CompuServe, Prodigy et al.: What Web 2.0 can learn from Online 1.0
Lessons learned
So what can the online services of old teach the online communities of today? Here are some truths universally acknowledged:
Give them something worth coming back for
In a 2008 USA Today interview, bSocial Network's Bill Eager identified about 850 active social networks and predicted there would be a quarter of a million within the year. With that kind of competition, it's inevitable that many of today's social networks will go the way of The Source and GEnie.
Tharon Howard, a professor at Clemson University who specializes in sustainable social communities, believes that to prevail, social networking sites must reward their members at a fundamental level. "People need to believe that they will obtain some return on the investment of their time and energy," says Howard. "Remuneration doesn't need to be financial; it needs to satisfy some basic, psychological or emotional need. With World of Warcraft [an online game played with thousands of other participants], entertainment is the reward. And don't underestimate the sense of achievement [users] get from filling LinkedIn's completion percentage bar."
Encourage true self expression
Right from its start in the mid-'80s, the online community known as the WELL had one of the best-defined policies about self expression, and it came in slogan form: You Own Your Own Words. YOYOW was a double-edged sword: There was no fear that the WELL would try to claim ownership over your intellectual property, but you were also responsible for what you said. On the WELL, anybody could trace your real name, so the iconic New Yorker cartoon "On the Internet, nobody knows you're a dog" didn't apply.
Howard Rheingold (an early WELL host) described the attraction of owning your own words from his first experience of the WELL in 1985: "Writing as a performing art! I was hooked in minutes." (As a counterpoint, Rheingold described his wife's reaction in his book The Virtual Community: "intelligent misfits...having a high old time." Both descriptions define the appeal of a successful online community.)
Too bad Facebook didn't follow the WELL's lead. In early 2009, Facebook angered users with its new terms of service that seemed to indicate that it owned users' content -- forever. Its reaction to the consumer backlash was an object lesson in damage control.
First, the company backed off the clauses that sparked the revolt, then it set up a group called Facebook Bill of Rights and Responsibilities to allow its members free and open discussion of the issue. A couple months later, Facebook agreed to let users help decide what the terms of service should be, and the new terms were voted in by Facebook users in April.
Use veto powers judiciously
If members of any community, online or otherwise, don't play nice, someone has to bring them into line. It's best if a community polices itself, but in every playground scuffle, the teacher has to get involved sooner or later.

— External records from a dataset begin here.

Computed values

According to r²SCAN, YSc₃O₆ (No. 206) has an incompressibility of 175 GPa.

At the r²SCAN level, SrAgAsS₃ (No. 198) shows an incompressibility of 30 GPa.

* CoCu2Pt2 (space group #164): MACE-MPA-0 (machine-learned potential) polycrystalline shear modulus in the Voigt-Reuss-Hill approximation 76.31 GPa, Hill Young's modulus E_H 202.5 GPa, elastic stiffness coefficient c11 329.3 GPa, elastic stiffness coefficient c12 160.5 GPa, elastic stiffness coefficient c13 120.7 GPa, elastic stiffness coefficient c33 299.4 GPa
* Co3Hf2NiSi4 (space group #21): SevenNet-l3i5 (machine-learned potential) polycrystalline shear modulus in the Voigt-Reuss-Hill approximation 57.68 GPa, Hill Young's modulus E_H 157.5 GPa, Poisson's ratio (Voigt–Reuss–Hill average) 0.366, longitudinal acoustic velocity (polycrystalline average) 5.594 km/s, S-wave velocity of the polycrystalline material 2.575 km/s, θ_D^el 363.2 K
* Ba2GaZn (space group #44): PET-OMat-S (machine-learned potential) polycrystalline shear modulus in the Voigt-Reuss-Hill approximation 11.78 GPa, Hill Young's modulus E_H 30.18 GPa, Poisson's ratio (Voigt–Reuss–Hill average) 0.280, longitudinal acoustic velocity (polycrystalline average) 2.718 km/s, S-wave velocity of the polycrystalline material 1.502 km/s, θ_D^el 156.0 K
* AuCu3-type Pb3U: SevenNet-0 (machine-learned potential) polycrystalline shear modulus in the Voigt-Reuss-Hill approximation 14.71 GPa, Hill Young's modulus E_H 40.78 GPa, Poisson's ratio (Voigt–Reuss–Hill average) 0.386, longitudinal acoustic velocity (polycrystalline average) 2.507 km/s, S-wave velocity of the polycrystalline material 1.081 km/s, θ_D^el 119.3 K
* C3HfNbW (space group #156): MACE-MPA-0 (machine-learned potential) polycrystalline shear modulus in the Voigt-Reuss-Hill approximation 171.6 GPa, Hill Young's modulus E_H 439.4 GPa, elastic stiffness coefficient c11 547.5 GPa, elastic stiffness coefficient c12 200.7 GPa, elastic stiffness coefficient c13 246.1 GPa, elastic stiffness coefficient c33 521.5 GPa
* KO2Ta (space group #194): DFT-r2SCAN polycrystalline shear modulus in the Voigt-Reuss-Hill approximation 103.8 GPa, Hill Young's modulus E_H 256.8 GPa, elastic stiffness coefficient c11 351.1 GPa, elastic stiffness coefficient c12 110.7 GPa, elastic stiffness coefficient c13 60.27 GPa
* O5Pb2Ti2 (space group #47): MACE-MPA-0 (machine-learned potential) polycrystalline shear modulus in the Voigt-Reuss-Hill approximation 54.82 GPa, Hill Young's modulus E_H 144.0 GPa, Poisson's ratio (Voigt–Reuss–Hill average) 0.313, longitudinal acoustic velocity (polycrystalline average) 5.085 km/s, S-wave velocity of the polycrystalline material 2.653 km/s, θ_D^el 366.8 K
* Fe2Co3Zn (space group P-3m1): MACE-MPA-0 (machine-learned potential) polycrystalline shear modulus in the Voigt-Reuss-Hill approximation 86.65 GPa, Hill Young's modulus E_H 226.7 GPa, elastic stiffness coefficient c11 343.4 GPa, elastic stiffness coefficient c12 141.2 GPa, elastic stiffness coefficient c13 109.6 GPa, elastic stiffness coefficient c33 367.5 GPa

Formula & Symmetry & Theory & Minimum P-Sc distance [Å] & Minimum Sc-Sc distance [Å] \\
\hline
Sc7P3 & P63mc & rev-vdW-DF2 & 2.620 & 2.985 \\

Crystal  Space group  Functional  Result
triclinic Mo$_{2}$Er$_{2}$O$_{7}$  P1, #1  r2SCAN+U  degree of cancellation of the positive thermal expansivity contribution by negative-γ phonon modes at room temperature (Hubbard-corrected r2SCAN) 32 %; average linear thermal expansion coefficient at room temperature from r2SCAN+U in the full quasi-harmonic approximation 3.6 ppm/°C
La2MnTiO6  P21/c  r2SCAN+U  degree of cancellation of the positive thermal expansivity contribution by negative-γ phonon modes at room temperature (Hubbard-corrected r2SCAN) 0.00 %; average linear thermal expansion coefficient at room temperature from r2SCAN+U in the full quasi-harmonic approximation 8.8 ppm/°C
orthorhombic TiAlFeO$_{5}$  Cmc2$_{1}$, #36  r2SCAN+U  degree of cancellation of the positive thermal expansivity contribution by negative-γ phonon modes at room temperature (Hubbard-corrected r2SCAN) 0.00 %; average linear thermal expansion coefficient at room temperature from r2SCAN+U in the full quasi-harmonic approximation 5.6 ppm/°C
Mo2Si2O7  P21/c  r2SCAN+U  degree of cancellation of the positive thermal expansivity contribution by negative-γ phonon modes at room temperature (Hubbard-corrected r2SCAN) 21 %; average linear thermal expansion coefficient at room temperature from r2SCAN+U in the full quasi-harmonic approximation 2.3 ppm/°C; adiabatic-to-isothermal elastic relaxation strength at room temperature calculated with r2SCAN+U 0.99 parts per thousand
triclinic Mn$_{4}$CaO$_{5}$  P$\bar{1}$, #2  r2SCAN+U  degree of cancellation of the positive thermal expansivity contribution by negative-γ phonon modes at room temperature (Hubbard-corrected r2SCAN) 0.00 %; average linear thermal expansion coefficient at room temperature from r2SCAN+U in the full quasi-harmonic approximation 14.3 ppm/°C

AOL in particular got lambasted for overdoing it in the mid-1990s, which led subscriber David Cassel to spearhead a counter-AOL movement called, inevitably, AOL Sucks. "Your service can be revoked if you say certain words in public chat rooms," Cassel observed in a posting to the newsgroup alt.aol-sucks in 1996. "Anyone seeing you use such a word can page an AOL Guide, who will appear in the room to monitor its content within 5 minutes. This has been used by ultra-conservatives that taunt gay users into using profanity, then summon a guide to get their access revoked."